You will remember from the earlier blog post that SQLite databases are divided into equally sized pages and SQLite database files always consist of an exact number of pages. The page size for a database file is determined by the 2 byte integer located at an offset of 16 bytes from the beginning of the database file. The first page in an SQLite database is numbered page 1.

Auto-vacuum capable
Auto-vacuum capable SQLite databases make use of Pointer Map pages along with the other page types detailed in the earlier blog post. It is probably helpful to provide some information about what an auto-vacuum capable database is.

In a non-auto-vacuum-capable SQLite database when information is deleted the pages where it was stored are added to a list of free pages and these pages can be reused the next time data is inserted. Therefore, should data be deleted the file size of the database does not decrease. If a lot of data is deleted and it becomes necessary to shrink the database size the SQL VACUUM command can be run. This has the effect of reorganising the database from scratch and removing any free pages completely, thus making the database smaller.

When Auto-vacuum is enabled all free pages are moved to the end of the database file and the database file is truncated to remove the free pages at every transaction commit, thus removing free pages automatically.

Pointer Map Pages
The purpose of the Pointer Map is to facilitate moving pages from one position in the database file to another as part of auto vacuum. When a page is moved, the pointer in its parent must be updated to point to the new location. Pointer Maps are used to provide a lookup table to quickly determine what a pages parent page is.
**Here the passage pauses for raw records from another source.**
N 0.002 12.555 6.888
N 3.106 12.557 6.892
N 6.209 12.555 6.888
Al 1.553 0.898 7.469
Al 4.658 0.898 7.469
Al 7.763 0.899 7.468
Al 10.873 0.896 7.483
Al 13.983 0.899 7.468
Al 0 3.589 7.469
Al 3.106 3.588 7.469
Al 6.212 3.589 7.469
Al 9.32 3.592 7.468
Al 12.427 3.592 7.468
Al -1.555 6.279 7.468
Al 1.552 6.277 7.469
Al 4.659 6.277 7.469
Al 7.767 6.279 7.468
Al 10.873 6.281 7.469
Al -3.11 8.969 7.469
Al -0.004 8.968 7.468
Al 3.106 8.966 7.468
Al 6.216 8.968 7.468
Al 9.321 8.969 7.469
Al -4.662 11.66 7.467
Al -1.558 11.659 7.468
Al 1.553 11.661 7.483
Al 4.658 11.661 7.483
Al 7.77 11.659 7.468
N 1.553 0.898 9.369
N 4.659 0.898 9.369
N 7.763 0.899 9.367
N 10.873 0.892 9.398
N 13.984 0.899 9.367
N -0.001 3.588 9.369
N 3.106 3.588 9.369
N 6.212 3.588 9.369
N 9.32 3.591 9.367
N 12.427 3.591 9.367
N -1.556 6.279 9.367
N 1.552 6.278 9.369
N 4.659 6.278 9.369
N 7.767 6.279 9.367
N 10.874 6.28 9.369
N -3.109 8.969 9.369
N -0.004 8.968 9.367
N 3.106 8.965 9.367
N 6.216 8.968 9.367
N 9.321 8.969 9.369
N -4.662 11.659 9.367
N -1.558 11.659 9.367
N 1.557 11.663 9.398
N 4.655 11.663 9.398
N 7.769 11.659 9.367
Al 9.309 1.803 9.949
Al 12.438 1.803 9.949
Al 1.55 9.852 9.949
Al 4.661 9.852 9.949
Al -0.015 12.563 9.949
Al 6.226 12.563 9.949
Al 0.004 1.797 9.957
Al 3.106 1.795 9.957
Al 6.208 1.797 9.957
Al -1.552 4.488 9.954
Al 1.553 4.484 9.957
Al 4.658 4.484 9.957
Al 7.764 4.488 9.954
Al 10.873 4.488 9.955
Al -3.109 7.176 9.956
Al -0.002 7.172 9.954
Al 3.106 7.17 9.957
Al 6.214 7.172 9.954
Al 9.32 7.176 9.956
Al -4.662 9.866 9.956
Al -1.558 9.865 9.955
Al 7.77 9.865 9.955
Al -6.212 12.558 9.954
Al -3.112 12.558 9.954
Al 3.106 12.557 9.982
N 9.306 1.806 11.85
N 12.441 1.806 11.85
N 1.549 9.849 11.85
N 4.662 9.849 11.85
N -0.018 12.564 11.85
N 6.23 12.564 11.85
N 0.001 1.796 11.859
N 3.106 1.795 11.858
N 6.21 1.796 11.859
N -1.551 4.488 11.854
N 1.553 4.484 11.858
N 4.658 4.484 11.858
N 7.762 4.488 11.854
N 10.873 4.486 11.857
N -3.108 7.176 11.857
N -0.002 7.171 11.854
N 3.106 7.173 11.859
N 6.213 7.171 11.854
N 9.32 7.176 11.857
N -4.662 9.867 11.857
N -1.556 9.866 11.857
N 7.767 9.866 11.857
N -6.211 12.56 11.854
N -3.113 12.56 11.854
N 3.106 12.557 11.964
Al 1.556 0.898 12.445
Al 4.656 0.898 12.445
Al 7.758 0.902 12.443
Al 13.988 0.902 12.443
Al 10.873 0.958 12.397
Al 0.001 3.591 12.445
Al 3.106 3.588 12.446
Al 6.211 3.591 12.445
Al 9.314 3.603 12.442
Al 12.433 3.603 12.442
Al -1.556 6.279 12.444
Al 1.551 6.275 12.445
Al 4.66 6.275 12.445
Al 7.767 6.279 12.444
Al 10.873 6.282 12.446
Al -3.111 8.968 12.446
Al -0.012 8.956 12.442
Al 3.106 8.96 12.443
Al 6.223 8.956 12.442
Al 9.323 8.968 12.446
Al 1.499 11.63 12.397
Al 4.712 11.63 12.397
Al -4.662 11.659 12.444
Al -1.571 11.658 12.442
Al 7.783 11.658 12.442
N 1.553 0.896 14.347
N 4.658 0.896 14.347
N 7.77 0.895 14.35
N 13.977 0.895 14.35
N 10.873 1.034 14.316
N -0.002 3.589 14.347
N 3.106 3.588 14.347
N 6.213 3.589 14.347
N 9.312 3.612 14.344
N 12.435 3.612 14.343
N -1.557 6.28 14.345
N 1.551 6.278 14.347
N 4.66 6.278 14.347
N 7.769 6.28 14.345
N 10.874 6.283 14.346
N -3.112 8.968 14.346
N -0.018 8.951 14.344
N 3.106 8.974 14.35
N 6.23 8.951 14.344
N 9.323 8.968 14.346
N 1.434 11.592 14.316
N 4.778 11.592 14.316
N -4.662 11.658 14.345
N -1.58 11.655 14.343
N 7.791 11.655 14.343
W 3.106 12.557 14.739

Relaxed structures: amorphous C40B30N30 at 2.978 g/cm³

A learned potential made each cell by melting and quenching, and DFT then relaxed it at 0 K.

A cell of the glass, at a fixed density (30 B, 40 C and 30 N atoms), relaxed in r2SCAN+rVV10:
100
Lattice="8.8067 0 0 0 8.8067 0 0 0 8.8067" pbc="T T T"
N 1.794 0.616 0.045
C 1.704 3.217 0.104
C 8.427 6.47 0.125
B 5.452 0.779 0.213
B 1.308 8.107 0.233
B 0.393 4.189 0.287
C 6.979 6.128 0.406
B 5.993 7.25 0.427
N 5.837 2.092 0.74
C 4.493 6.994 0.741
C 8.062 1.292 0.793
C 7.148 2.437 0.804
B 4.605 2.986 0.845
N 3.984 5.523 0.805
B 3.081 0.8 0.858
N 7.627 3.674 0.858
N 1.737 6.935 1.042
B 6.635 4.832 1.354
C 0.453 6.399 1.356
C 4.939 4.449 1.518
B 2.163 2.781 1.55
N 0.901 5.035 1.576
N 3.442 2.121 1.72
B 2.484 5.655 1.674
C 8.529 0.859 1.968
B 4.331 7.847 2.017
N 3.079 8.698 2.205
C 8.604 7.182 2.455
N 1.215 2.916 2.596
B 0.449 4.079 2.579
C 0.281 8.525 2.747
N 7.115 5.204 2.809
C 4.398 4.345 2.995
B 3.41 1.12 3.078
B 5.435 8.434 3.124
C 3.122 5.094 3.199
B 1.871 8.49 3.213
C 7.775 6.464 3.287
N 4.932 6.982 3.28
C 6.7 0.448 3.445
C 8.106 0.77 3.361
C 8.094 4.379 3.603
B 6.18 6.17 3.712
C 5.869 1.444 3.822
B 1.176 2.273 3.93
B 3.612 6.455 3.858
N 4.62 0.741 3.95
N 2.112 1.03 3.979
C 6.179 2.825 3.959
C 7.528 3.064 4.024
C 5.021 3.779 4.082
N 2.226 7.235 4.085
N 8.474 1.895 4.266
C 8.527 5.715 4.455
B 1.299 5.977 4.618
C 2.228 4.665 4.655
N 6.282 5.843 5.13
C 1.602 3.28 5.174
N 3.835 6.251 5.419
C 4.401 3.89 5.53
B 4.581 0.238 5.561
B 2.184 0.843 5.553
B 2.725 7.301 5.591
C 3.314 4.909 5.686
C 7.621 6.02 5.659
N 0.78 0.234 5.877
N 2.539 2.28 5.879
B 3.892 2.526 5.921
B 5.229 6.473 5.923
B 8.56 1.252 6.033
C 7.86 7.446 5.987
N 5.529 7.973 5.988
C 6.824 8.338 6.039
C 0.406 7.804 6.135
N 3.225 8.639 6.129
N 4.934 1.526 6.215
B 0.33 3.236 6.234
N 7.147 0.858 6.3
C 1.441 6.797 6.34
C 6.198 1.824 6.447
C 7.689 3.789 6.564
C 6.505 3.176 6.818
B 5.144 3.964 6.999
C 7.742 5.19 6.967
N 0.385 2.122 7.12
C 2.73 4.984 7.236
C 1.411 5.732 7.226
N 5.169 5.502 7.358
B 3.639 8.439 7.648
B 6.512 5.61 7.88
C 0.164 5.369 7.956
C 3.875 5.776 8.031
C 2.827 3.728 8.073
B 1.256 1.819 8.209
N 4.089 3.353 8.197
N 3.763 7.166 8.254
N 4.111 0.621 8.614
N 8.752 7.842 8.587
B 7.772 0.019 8.801
N 6.388 8.536 8.767

A cell of the glass, at a fixed density (30 B, 40 C and 30 N atoms), relaxed in r2SCAN+rVV10:
100
Lattice="8.8067 0 0 0 8.8067 0 0 0 8.8067" pbc="T T T"
N 6.079 0.827 0.006
B 2.53 3.533 0.141
N 8.033 7.856 0.081
B 6.553 8.176 0.155
B 2.185 0.5 0.262
B 4.737 3.332 0.319
N 6.944 5.567 0.355
N 3.686 8.779 0.498
B 8.759 1.629 0.906
N 3.426 6.094 1.054
N 1.308 1.113 1.193
B 1.983 5.834 1.239
B 0.028 7.444 1.176
C 8.75 4.265 1.294
N 1.444 7.174 1.266
C 6.691 2.896 1.379
C 4.46 5.407 1.36
B 5.838 6.08 1.442
B 6.295 1.337 1.477
N 5.836 7.623 1.565
C 8.201 2.989 1.706
C 2.243 3.394 1.69
B 7.735 5.442 1.736
C 4.56 4.006 1.764
C 1.297 4.54 1.934
B 4.426 8.494 1.914
N 7.584 0.686 1.998
B 1.864 1.96 2.173
N 5.083 1.006 2.327
C 5.943 3.806 2.293
N 8.102 6.902 2.327
B 2 7.803 2.462
B 6.984 8.018 2.523
C 3.397 3.61 2.641
N 6.509 5.138 2.618
N 3.424 7.883 2.893
C 8.415 2.671 3.063
C 7.893 1.377 3.174
N 2.37 1.544 3.425
C 4.875 1.796 3.365
N 1.016 8.276 3.385
C 1.274 4.584 3.53
B 5.87 2.97 3.573
B 0.137 7.052 3.61
C 3.552 2.314 3.73
C 2.829 4.478 3.738
C 0.356 3.313 4.05
B 1.887 0.362 4.103
N 0.855 5.817 4.124
B 6.344 5.202 4.2
C 6.862 8.35 4.181
C 7.485 0.858 4.309
C 3.539 7.914 4.343
N 6.402 3.709 4.585
C 3.452 5.222 4.724
C 7.84 7.396 4.835
C 4.881 5.78 4.891
C 4.741 7.255 4.884
C 5.615 8.387 5.02
B 3.442 3.181 5.078
C 7.33 6.051 5.092
N 2.708 8.533 5.091
C 0.198 2.65 5.289
B 1.394 6.14 5.396
C 7.868 1.546 5.529
N 2.637 5.609 5.757
B 6.096 3.226 5.91
C 8.588 8.018 5.904
B 5.431 0.753 6.007
N 2.502 2.64 6.116
N 4.6 3.432 6.118
C 8.631 0.53 6.248
C 1.24 2.32 6.211
N 6.591 1.832 6.338
C 7.621 5.437 6.274
B 5.117 4.905 6.399
C 0.682 7.047 6.486
N 6.694 4.516 6.848
N 4.382 0.996 6.978
B 3.77 2.387 6.999
C 0.666 1.314 7.23
B 2.966 5.693 7.248
C 8.674 5.942 7.181
B 1.746 7.859 7.267
N 4.493 5.575 7.478
N 2.751 7.066 7.735
N 1.662 0.416 7.758
C 0.613 4.835 7.845
N 6.147 7.28 7.789
B 6.879 1.883 7.935
C 4.952 6.747 7.957
C 1.956 4.679 8.067
C 8.468 2.128 8.232
B 7.524 6.65 8.192
B 4.652 0.654 8.335
C 7.035 4.333 8.318
N 3.667 2.811 8.436
C 8.523 3.875 8.493
N 6.25 3.201 8.757
B 3.704 7.308 8.765

A cell of the glass, at a fixed density (30 B, 40 C and 30 N atoms), relaxed in r2SCAN+rVV10:
100
Lattice="8.8067 0 0 0 8.8067 0 0 0 8.8067" pbc="T T T"
C 0.084 5.201 0.133
C 3.945 5.023 0.269
C 2.57 7.759 0.306
C 2.803 0.375 0.363
C 7.626 5.558 0.518
N 2.335 2.74 0.606
C 1.475 5.536 0.578
B 7.968 0.574 0.688
B 1.617 1.41 0.788
C 7.026 1.73 1.12
C 7.424 8.049 1.141
C 5.173 0.435 1.178
C 5.669 1.737 1.157
C 6.031 8.205 1.236
C 4.898 3.025 1.258
B 1.822 6.984 1.438
N 5.659 6.858 1.467
B 3.75 0.401 1.591
C 7.278 6.537 1.593
N 7.635 2.798 1.674
B 3.299 3.205 1.675
C 3.494 4.837 1.676
N 2.175 5.395 1.867
C 5.648 4.097 2.065
N 0.978 1.376 2.189
B 0.143 2.646 2.173
C 6.963 3.846 2.314
N 1.035 7.594 2.521
B 0.172 8.782 2.539
C 4.839 6.689 2.635
N 0.414 3.882 2.713
C 4.608 5.169 2.685
N 3.409 0.447 3.004
N 2.721 2.956 3.012
B 1.724 4.244 3.047
C 7.572 6.038 3
C 8.015 4.588 3.146
B 3.657 7.635 3.072
B 2.127 1.482 3.263
N 8.237 0.142 3.754
B 1.458 7.239 3.874
N 5.816 0.09 4.008
B 7.004 0.818 3.989
C 3.743 3.264 3.985
N 4.749 2.317 4.111
C 4.395 4.629 4.061
C 6.903 6.386 4.141
N 2.844 7.101 4.113
B 4.571 0.863 4.186
B 5.691 7.39 4.18
N 1.888 4.682 4.409
N 7.118 2.193 4.466
B 5.916 2.922 4.547
N 1.695 1.312 4.694
C 8.145 4.447 4.701
B 8.261 2.867 4.928
C 3.152 4.337 4.865
B 8.718 8.482 4.979
C 5.601 4.399 5.115
N 0.654 7.29 5.068
B 0.762 4.848 5.185
C 6.974 5.252 5.232
B 3.438 7.03 5.412
N 4.86 7.056 5.442
C 0.676 1.97 5.478
N 4.003 0.704 5.601
B 2.618 0.804 5.654
N 8.54 0.654 6.166
C 3.427 4.216 6.26
C 4.885 4.23 6.418
B 1.173 6.882 6.417
B 7.024 0.499 6.628
N 1.009 5.122 6.591
N 2.611 7.131 6.576
B 5.357 7.342 6.711
C 1.415 2.297 6.797
N 6.705 7.937 6.849
B 4.582 1.048 6.859
N 7.373 5.608 6.854
N 2.069 0.948 7.004
N 6.049 1.498 6.965
C 2.52 3.275 7.106
B 7.787 7.057 7.106
C 2.274 4.694 7.19
B 0.611 0.156 7.397
B 6.593 2.789 7.396
N 7.986 3.181 7.428
B 8.566 4.702 7.441
N 0.312 7.501 7.459
C 5.521 3.901 7.643
B 0.214 2.313 7.808
C 3.314 1.134 7.92
C 3.082 6.92 7.924
N 4.545 6.984 7.901
B 6.45 5.322 8.224
C 3.221 2.688 8.273
C 2.656 5.487 8.373
N 0.307 1.079 8.641
C 4.471 3.592 8.675
C 5.101 6.063 8.782

A cell of the glass, at a fixed density (30 B, 40 C and 30 N atoms), relaxed in r2SCAN+rVV10:
100
Lattice="8.8067 0 0 0 8.8067 0 0 0 8.8067" pbc="T T T"
N 4.341 7.948 0.102
B 5.84 7.535 0.212
C 0.074 2.02 0.271
C 1.315 6.299 0.319
C 1.629 0.112 0.515
C 7.688 2.706 0.469
N 6.033 6.01 0.461
C 0.5 0.922 0.989
B 6.041 1.026 1.084
N 6.535 8.466 1.106
B 1.423 4.08 1.246
C 4.032 4.851 1.314
N 6.813 2.274 1.411
B 0.154 5.993 1.371
C 2.279 6.727 1.363
C 4.308 3.366 1.515
C 5.363 5.574 1.508
C 2.044 8.122 1.72
B 7.692 8.276 1.746
C 3.287 2.483 1.779
N 1.99 2.931 1.86
N 0.33 4.704 1.886
N 8.733 0.405 2.134
C 3.168 5.92 2.074
B 5.583 2.751 2.245
N 8.201 6.948 2.153
C 3.693 1.186 2.279
N 5.097 1.232 2.468
C 3.043 8.797 2.513
N 5.801 5.943 2.734
B 0.686 7.994 2.674
B 7.134 6.457 3.137
C 3.665 6.513 3.213
B 0.062 4.427 3.317
B 2.089 2.975 3.357
N 8.006 3.308 3.525
B 5.595 0.479 3.643
N 5.531 3.391 3.561
C 3.418 7.944 3.645
C 4.768 5.781 3.811
B 8.676 2.141 3.903
N 2.889 3.958 3.938
N 0.981 7.657 4.06
N 1.268 2.206 4.168
B 6.749 3.609 4.184
B 4.345 4.142 4.153
N 6.8 0.493 4.344
N 0.71 5.209 4.312
N 4.593 8.473 4.289
N 7.453 6.435 4.473
C 2.168 7.954 4.56
C 7.818 1.168 4.709
B 0.099 6.47 4.804
B 1.996 4.768 4.87
N 5.158 6.263 5.137
B 5.149 7.72 5.374
N 6.725 4.204 5.478
B 6.574 5.704 5.489
N 2.712 5.898 5.52
B 1.675 2.271 5.608
N 2.889 1.263 5.747
B 4.19 1.543 5.674
N 4.344 4.078 5.766
B 2.185 8.737 5.944
B 4.087 5.566 6.048
C 8.238 1.242 6.119
N 5.396 1.986 6.066
N 1.823 3.789 6.228
B 5.684 3.499 6.269
C 0.713 0.287 6.417
B 1.878 6.553 6.406
C 0.305 6.58 6.467
B 3.231 3.644 6.604
N 5.423 8.242 6.64
C 0.684 1.734 6.682
B 5.793 0.919 7.041
N 7.295 0.75 7.056
C 8.128 5.682 7.085
C 6.722 6.119 7.077
N 2.478 7.638 7.211
C 0.125 7.956 7.184
C 7.582 8.332 7.375
C 0.982 3.921 7.55
C 6.417 7.525 7.463
C 8.395 4.406 7.556
C 4.242 5.763 7.594
B 3.771 7.205 7.828
C 0.999 2.461 7.983
C 3.461 3.16 8.001
C 5.966 3.881 7.978
C 5.708 5.38 7.957
B 1.293 7.713 8.244
C 2.45 2.173 8.282
C 7.378 3.698 8.279
B 4.872 2.86 8.526
C 5.18 1.333 8.564
B 3.368 4.76 8.554
C 2.728 0.923 8.741
N 1.794 4.85 8.74
C 4.069 0.469 8.756

Relaxed structures: Al2PAs

In Al2PAs, one P atom in 8 (site 1 of 2) was replaced by Ge or Se. All runs used one cell of 32 atoms, in which the atoms and the lattice relaxed.

Ge substituting for P (site 1 of 2) in Al2PAs (R3m), 1 in 8, spin-polarized, relaxed in PBEsol (VASP):
{"group": "R3m", "cell": {"a": 7.893, "c": 38.938}, "sites": [["Al", "3a", 0, 0, 0.062], ["Al", "3a", 0, 0, 0.3121], ["Al", "3a", 0, 0, 0.564], ["Al", "3a", 0, 0, 0.8125], ["Al", "9b", 0, 0.5, 0.5648], ["Al", "9b", 0.0057, 0.5029, 0.3113], ["Al", "9b", 0.1668, 0.3336, 0.3932], ["Al", "9b", 0.1672, 0.3345, 0.1461], ["As", "3a", 0, 0, 0.5015], ["As", "3a", 0, 0, 0.7491], ["As", "9b", 0, 0.5, 0.5015], ["As", "9b", 0.1683, 0.3366, 0.0832], ["Ge", "3a", 0, 0, 0.0001], ["P", "3a", 0, 0, 0.251], ["P", "9b", 0.0006, 0.5003, 0.9987], ["P", "9b", 0.0023, 0.5011, 0.2504]]}

Se substituting for P (site 1 of 2) in Al2PAs (R3m), 1 in 8, spin-polarized, relaxed in PBEsol (VASP):
{"group": "R3m", "cell": {"a": 7.912, "c": 38.514}, "sites": [["Al", "3a", 0, 0, 0.187], ["Al", "3a", 0, 0, 0.4348], ["Al", "3a", 0, 0, 0.6881], ["Al", "3a", 0, 0, 0.9367], ["Al", "9b", 0.0001, 0.5001, 0.1871], ["Al", "9b", 0.0013, 0.5006, 0.4349], ["Al", "9b", 0.0019, 0.501, 0.9397], ["Al", "9b", 0.1771, 0.3542, 0.0222], ["As", "3a", 0, 0, 0.2508], ["As", "3a", 0, 0, 0.4986], ["As", "9b", 0.0001, 0.5001, 0.4986], ["As", "9b", 0.0027, 0.5014, 0.251], ["P", "3a", 0, 0, 0.7492], ["P", "9b", 0.0005, 0.5003, 0.7496], ["P", "9b", 0.1681, 0.3361, 0.3345], ["Se", "3a", 0, 0, 0.0017]]}
Ti -0.503 7.863 13.688
Ti 2.466 8.76 13.688
Ru 1.241 1.209 15.93
Ru 3.972 1.2 15.915
Ru 6.758 1.179 15.923
Ru 9.415 1.167 15.922
Ru 2.525 3.518 15.922
Ru 5.323 3.512 15.897
Ru -0.117 3.578 15.915
Ru 8.022 3.593 15.897
Ru 3.865 5.813 15.923
Ru 6.602 5.89 15.897
Ru -1.492 6.002 15.923
Ru 5.276 8.216 15.915
Ru -2.811 8.309 15.922
Ru 1.175 5.907 16.024
Ru 2.613 8.171 16.024
Ru -0.067 8.285 16.024
S 5.4 3.128 4.752
Ti 10.809 0.005 6.502
Ti 2.893 0.714 6.507
Ti 5.812 1.469 6.477
Ti 8.748 2.163 6.505
Ti 0.836 2.895 6.505
Ti 3.759 3.607 6.476
Ti 6.633 4.316 6.474
Ti -1.261 5.049 6.505
Ti 1.662 5.772 6.509
Ti 4.563 6.513 6.507
Ti -3.339 7.2 6.504
Ti -0.423 7.941 6.509
Ti 2.478 8.664 6.509
N 4.561 0.247 7.618
N 7.484 0.973 7.619
N -0.421 1.691 7.615
N 2.492 2.404 7.614
N 8.317 3.841 7.614
N 0.41 4.574 7.621
N 3.326 5.303 7.618
N 6.228 6.015 7.615
N -1.668 6.729 7.621
N 1.239 7.454 7.625
N 4.148 8.178 7.62
N -3.751 8.889 7.615
N 5.4 3.132 7.683
Ti 9.145 0.491 8.827
Ti 1.239 1.207 8.82
Ti 4.144 1.917 8.833
Ti 7.076 2.646 8.831
Ti -0.833 3.372 8.829
Ti 2.086 4.093 8.822
Ti 4.982 4.83 8.832
Ti -2.922 5.523 8.822
Ti -0.004 6.252 8.836
Ti 2.902 6.982 8.836
Ti 5.816 7.698 8.829
Ti -2.091 8.406 8.828
Ti 0.819 9.14 8.83
N 10.809 0.006 10.071
N 2.905 0.726 10.069
N 5.812 1.45 10.08
N 8.725 2.166 10.075
N 0.826 2.893 10.068
N 3.738 3.619 10.074
N 6.649 4.331 10.077
N -1.254 5.047 10.08
N 1.66 5.776 10.088
N 4.571 6.5 10.082
N -3.33 7.206 10.074
N -0.421 7.93 10.088
N 2.482 8.657 10.089
Ti 4.564 0.241 11.336
Ti 7.466 0.968 11.334
Ti -0.43 1.68 11.322
Ti 2.483 2.421 11.323
Ti 5.387 3.138 11.321
Ti 8.315 3.836 11.326
Ti 0.417 4.57 11.334
Ti 3.328 5.304 11.334
Ti 6.249 6.021 11.326
Ti -1.666 6.72 11.332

They only exist within auto-vacuum capable databases, which require the 32 bit integer value, read big endian, stored at byte offset 52 of the database header to be non-zero.

In auto-vacuum-capable SQLite databases page 2 of the database is always a Pointer Map page. Pointer Map pages store a 5 byte record relating to every page that follows the Pointer Map page. For example if we have an auto-vacuum-capable database that has 24 pages (each of 4096 bytes in size) in total, page 1 will contain the database header and the database schema and the next page, page 2, will be a Pointer Map page. This Pointer Map page will contain a 5 byte record for every one of the remaining 22 pages taking up 110 bytes of space within the page. The first 5 byte record begins at the very beginning of the Pointer Map page and therefore in a 4096 byte page a maximum of 819 (4096/5) records can be stored. If the database has more than 821 pages (when using a page size of 4096 bytes) page 822 would be an additional Pointer Map page that would contain records for the next 819 pages following this second Pointer Map page. Further additional Pointer Map pages can be added in the same way. Pointer Map pages do not store records relating to Pointer Map pages or page 1 of the database.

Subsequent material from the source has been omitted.